Wednesday, 16 January 2013

parkrun course description: South Bank, Brisbane

South Bank Parklands - Photo courtesy of the Brisbane City Council

It seems that parkrun has really hit its stride in Australia.

Since Tim Oberg, General Manager of parkrun Australia, set up Australia’s first parkrun at Main Beach in 2011 on Australia, the concept has spread like wildfire, and at the time of writing, Australia is home to eighteen parkrun events. 

My home parkrun is usually New Farm in Brisbane, but I visited one of the more recent additions to the parkrun family, South Bank parkrun, last Saturday for a cruise around the course.

Like New Farm, the South Bank course is based around the banks of the Brisbane River. Unlike New Farm, it is one large loop lacking a turnaround, which is great for keeping congestion on the course to a minimum. There is little chance of running head on into a fellow parkrunner unless, perhaps, they had a few too many the night before!

The Course

Starting in the South Bank park lands, runners win their way south east, up and over the Goodwill Bridge and along the shared path to the west adjacent to the Brisbane CBD. This part is fairly fast, with runners being able to make up lost time at the start by smashing it down the decline of the Goodwill Bridge.

South Bank parkrun map

Runners then have to navigate a shared bike path that proves to be one of the major cycleways around the CBD. It narrows in sections but generally safetly navigable if runners are sensible and are aware of their surroundings. I’d probably recommend turning off the iPod for this section so you can listen out for cyclists and other runners.

Runners then will run under both the Victoria Bridge and the William Jolly Bridge before hitting the most challenging part of the event – the stairs up to the Go Between Bridge. This happens around the 3.2 kilometre mark, and proves to be the most challenging part of the course, and an obstacle that threatens to shred personal bests asunder. There is also a fairly gentle incline as you cross the bridge, which feel hellish considering you’ve just conquered the stairs.

From there, runners wind back into the park lands on a fairly fast flat section along a shared path. This allows runners to potentially make up for a lot of the lost time during the bridge section. 

My experience

I had mixed feelings when I first heard about South Bank parkrun. On one hand, it was great to have another event in and around Brisbane city considering the large numbers at New Farm. On the other, I worried that having to run down a busy shared pathway may mean safety issues and potential clashes from non-parkrunners.
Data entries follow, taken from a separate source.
O 5.275 5.242 20.72
O 2.673 4.739 21.031
O 7.715 9.058 20.975
Si 6.506 4.452 21.375
Si 9.414 0.599 21.799
O 1.006 2.87 21.794
O 9.841 9.986 21.842
O 7.791 0.55 21.897
O 3.213 10.482 21.979
Si 7.259 10.025 22.231
O 5.876 3.256 22.259
O 7.356 5.478 22.255
O 5.668 9.89 22.328
O 10.056 1.527 22.95
Si 4.415 10.62 23.027
Si 0.479 2.276 23.194
O 4.881 1.117 23.393
O 9.631 4.999 23.41
O 8.82 7.415 23.373
Si 8.269 5.888 23.525
Si 5.316 2.645 23.627
O 7.861 9.748 23.72
O 1.398 1.229 24.044
O 3.963 3.381 24.196
O 0.488 3.496 24.237
O 0.949 6.023 24.291
Si 8.883 8.675 24.392
O 3.897 9.927 24.381
Si 10.788 4.909 24.509
O 6.47 2.829 24.764
O 3.227 7.364 24.818
O 10.322 9.177 24.848
O 7.562 5.641 24.927
Si 2.063 6.393 25.406
Si 4.01 8.675 25.385
O 5.593 8.342 25.461
Si 1.217 1.284 25.671
Si 3.474 3.541 25.729
O 8.171 8.191 25.798
O 2.761 4.976 25.926
O 10.241 4.922 26.058
O 10.798 1.851 26.209
O 2.393 2.378 26.267
O 1.543 10.823 26.276
Si 6.379 2.917 26.386
O 1.308 7.166 26.607
Si 6.75 8.264 26.556
O 4.773 3.195 26.68

A periodic cell (Ga40In40O299Si70Zn40, charge +2), relaxed in HSE06:
489
Lattice="11 11 0 -11 11 0 0 0 26.7144" pbc="T T T"
O 4.739 14.167 0.004
In -2.647 16.69 0.043
In -2.633 5.708 0.056
O -7.458 9.087 0.078
In 0.006 9.052 0.059
O 3.539 9.069 0.128
O -4.043 12.419 0.135
In 0.011 20.048 0.053
Zn -1.986 12.155 0.209
Zn 9.022 12.167 0.204
O 6.965 12.429 0.184
O -3.779 14.912 0.544
Zn -0.263 3.521 0.619
O -3.779 3.928 0.57
Zn -0.278 14.511 0.613
O -4.28 6.878 0.717
O 6.739 6.876 0.725
O -4.169 9.443 0.905
O 6.842 9.444 0.907
Zn -5.121 11.094 0.9
Zn 5.888 11.094 0.929
O -1.242 10.562 0.983
O 9.765 10.567 0.969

I headed down last weekend to try it out and I’ll admit that my concerns were unfounded. Because of the great work of the volunteer marshals as well as good pre-race briefing, most parkrunners were acutely aware of the safety issues and kept left at all times.

The day I was there (12 January 2013) South Bank parkrun broke their attendance record with 217 participants despite temperatures sitting around 30 degrees Celsius at seven in the morning (more when relative humidity is considered).

The heat and unfamiliarity with the course was a recipe for taking it easy. Despite my less than super-fast pace, the Go Between Bridge was a challenge, a challenge that seemed to defeat many in the heat. Still, it’s great to have an interesting obstacle such as a bridge climb in a parkrun and a great opportunity to work the quadriceps to the limit! I took it relatively easy, trying to get a feel for the course, and came in at 83rd place in a time of 27 minutes (26:30 watch time).

Overall, South Bank is a welcome addition to the Brisbane parkrun stable and while I’ll be giving some of the other local runs a try out in the coming weeks, I’m certainly planning to return to South Bank and give the legs a real hard workout.


  1. You missed out the most interesting bit - at least 1km of the course is run under cover! Not many parkrun coursed can boast that.

    1. A great review, thanks Darragh.

      1km under-cover does sound very unusual. I'm wondering if that shades and reduces the temperature or amplifies it?!

    2. I did indeed miss that. Well spotted. The shade is a welcome relief from the summer heat.